Copy specific files recursively - linux

This problem has been discussed extensively but I couldn't find a solution that would help me.
I'm trying to selectively copy files from a directory tree into a specific folder. After reading some Q&A, here's what I tried:
cp `find . -name "*.pdf" -type f` ../collect/
I am in the right parent directory and there indeed is a collect directory a level above. Now I'm getting the error: cp: invalid option -- 'o'
What is going wrong?

To handle difficult file names:
find . -name "*.pdf" -type f -exec cp {} ../collect/ \;
By default, find will print the file names that it finds. If one uses the -exec option, it will instead pass the file names on to a command of your choosing, in this case a cp command which is written as:
cp {} ../collect/ \;
The {} tells find where to insert the file name. The end of the command given to -exec is marked by a semicolon. Normally, the shell would eat the semicolon. So, we escape the semicolon with a backslash so that it is passed as an argument to the find command.

******************************

ASSIGNMENT ->
Use the forum thread on copying files recursively to answer these questions.
1. What error message does the person get after running the first command?
2. What does find do by default?
3. Which character marks the end of the command given to -exec?

DATA EXCERPT ->
******************************

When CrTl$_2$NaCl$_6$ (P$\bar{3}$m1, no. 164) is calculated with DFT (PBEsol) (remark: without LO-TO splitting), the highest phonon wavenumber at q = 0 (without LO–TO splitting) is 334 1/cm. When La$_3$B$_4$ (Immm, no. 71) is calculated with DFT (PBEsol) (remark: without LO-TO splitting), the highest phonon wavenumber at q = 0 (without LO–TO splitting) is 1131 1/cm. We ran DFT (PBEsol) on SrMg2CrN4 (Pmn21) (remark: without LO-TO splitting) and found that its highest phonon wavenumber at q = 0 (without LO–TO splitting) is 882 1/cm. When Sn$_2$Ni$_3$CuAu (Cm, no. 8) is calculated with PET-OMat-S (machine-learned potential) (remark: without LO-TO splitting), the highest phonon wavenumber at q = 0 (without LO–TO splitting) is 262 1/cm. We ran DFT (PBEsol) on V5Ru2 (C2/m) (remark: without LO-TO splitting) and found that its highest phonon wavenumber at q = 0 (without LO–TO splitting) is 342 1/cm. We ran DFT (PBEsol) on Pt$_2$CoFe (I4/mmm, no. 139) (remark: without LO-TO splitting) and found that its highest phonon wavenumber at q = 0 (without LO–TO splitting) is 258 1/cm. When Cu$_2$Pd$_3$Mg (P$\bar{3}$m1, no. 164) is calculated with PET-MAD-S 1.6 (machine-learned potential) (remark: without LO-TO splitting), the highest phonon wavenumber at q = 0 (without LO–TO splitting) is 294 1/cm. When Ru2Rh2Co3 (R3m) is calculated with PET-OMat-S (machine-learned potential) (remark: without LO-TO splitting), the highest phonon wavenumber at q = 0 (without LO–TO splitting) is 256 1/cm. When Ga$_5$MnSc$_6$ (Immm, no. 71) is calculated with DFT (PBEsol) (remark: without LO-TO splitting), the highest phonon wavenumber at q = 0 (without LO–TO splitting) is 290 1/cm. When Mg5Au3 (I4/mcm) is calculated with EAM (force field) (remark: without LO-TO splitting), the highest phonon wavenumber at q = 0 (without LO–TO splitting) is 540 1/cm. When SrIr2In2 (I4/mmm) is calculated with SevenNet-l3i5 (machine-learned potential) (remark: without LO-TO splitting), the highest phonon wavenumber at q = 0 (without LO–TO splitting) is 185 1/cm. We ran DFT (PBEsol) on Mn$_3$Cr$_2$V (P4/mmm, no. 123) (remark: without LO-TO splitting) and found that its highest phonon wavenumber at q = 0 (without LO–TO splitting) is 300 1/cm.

******************************

ANSWER TO THE PROBLEM ->
1. The error message is "cp: invalid option -- 'o'".
2. By default, find prints the file names that it finds.
3. A semicolon marks the end of the command given to -exec.